When asked by his disciples who was the greatest in the kingdom of God, Jesus placed a child in their midst (see Matthew 18:1-4). His philosophy is radically different than our standards of achievement, success, and greatness.
“Of all the things Jesus meant when he exhorted his disciples to be childlike, few dare to suggest he wanted them to play more,” says Mark Buchanan in his book, The Rest of God. “But maybe he did. Maybe all the other virtues of childhood—trust, humility, simplicity, innocence, wonder—are not separate from a life of playfulness, but the fruit of it.”
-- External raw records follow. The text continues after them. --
Values estimated by a neural network for real and hypothetical materials (not calculations):

At the ML-r²SCAN on a learned potential's paths level, Ge hopping between interstitial positions in Ca₈ZrGe₈Au₇ [Pnma] (path: the easiest) shows a barrier height for migration of 0.6 eV.
At the ML-HSE06 on a learned potential's paths level, vacancy-mediated S self-diffusion in MgS [P6₃mc] (ion charge: -2, path: the easiest) shows a barrier height for migration of 1.3 eV.
According to ML-HSE06 on a learned potential's paths, Ag migration by the interstitial mechanism in Ag3CuSi2Te6 [P1] (charge: 1, path: the easiest) has a barrier height for migration of 0.2 eV.
At the ML-r²SCAN on a learned potential's paths level, V migration by the vacancy mechanism in V2C [Pbcn] (path: the easiest) shows a barrier height for migration of 1.9 eV.
According to ML-r²SCAN on a learned potential's paths, vacancy-mediated O self-diffusion in fluorite PuO₂ (ion charge: -2, path: the easiest) has a barrier height for migration of 0.6 eV.
At the ML-r²SCAN on a learned potential's paths level, vacancy-mediated N self-diffusion in Ti₃AsN [Cmcm] (path: the easiest) shows a barrier height for migration of 3.0 eV.
At the ML-r²SCAN+rVV10 on a learned potential's paths level, vacancy-mediated Si self-diffusion in Cs₉Si₂GeSe₉ [C2/m] (ion charge: 2, path: the easiest) shows a barrier height for migration of 1.5 eV.
According to ML-HSE06 on a learned potential's paths, vacancy-mediated Ba self-diffusion in Ba₃O₂(O₂) [C2/m] (ion charge: 2, path: the easiest) has a barrier height for migration of 1.0 eV.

Have these virtues become underdeveloped fruit in my life because I have forgotten how to play? Our sense of playfulness diminishes as adulthood presses in with serious matters. No longer do we laugh just to enjoy the sound. Have you noticed that adults rarely giggle? Perhaps giggling is another virtue we’ve lost.
Play is not easy when you have a day full of responsibilities. Yet I find that I need play to stay mentally and emotionally balanced. “Make time for play at least once a day. Play keeps your attitude childlike, and Jesus recommends this attitude,” is the 9th New Year’s resolution in my list of 10.
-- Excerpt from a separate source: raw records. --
Estimates, from a fitted model

For each compound: ML-estimated band gap [eV]; ML-estimated Debye θ [K]; ML-estimated bulk modulus [GPa]
BaNdAgSe3 is 2.1 209 46.7
Ag3AlY6Ge2S16 is 2.4 299 67
Ba4Li3Zn4Si2N9 is 2.7 401 95
Cu8SiO6 is 2.1 263 105
Cu2ZnSn0.66Si0.34S4 is 1.8 322 78
Eu0.97Co0.03S is 1.7 270 59
FeFSe is 1.5 283 54
Sr3InSe4F (I4/mcm) is 2.6 230 46.5
La0.92Nd0.08GaO3 is 4.5 490 170
Ba0.9Ca0.1AuI5O15 is 2.5 205 31.5
CoLi2Te2O6 is 3.3 314 47.0
CoCuSO is 1.0 344 120
Fe3Pr7Se2O13 is 1.5 352 119
BiO0.73Br0.27 is 1.1 171 61
Tm(CuSe)3 is 0.9 236 67
Fe1.8Ba0.2GeO4 (Fd-3m) is 2.2 493 167
Mo0.4W0.6S1.44Se0.56 is 1.9 273 55
NaH2ClO is 6.8 328 22.6
LiCsSeO4 is 5.4 241 23.2
Ti2.3Ge0.7H2O7 is 3.4 580 127
Cs0.8Rb0.2F is 9.6 181 25.9
Ca3Mn1.6Ru0.4O7 is 1.2 520 140
NbTe2F6 (P-1) is 2.0 189 19.5
Li2SiS3 is 4.2 379 39.6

I think Windy was on to something when she said to Captain Hook, “You really, really need a mommy.” We need an inner mommy who will let us build forts in the living room with sheets and pillows. There are dragons that must be slain and princesses waiting to be rescued.
When did you last wrestle with your children or take the grandkids out for ice cream? How long has it been since you went skiing or read a novel for the whole day? Has your couch become the great Narnian ship, The Dawn Treader, in recent months? When do you play?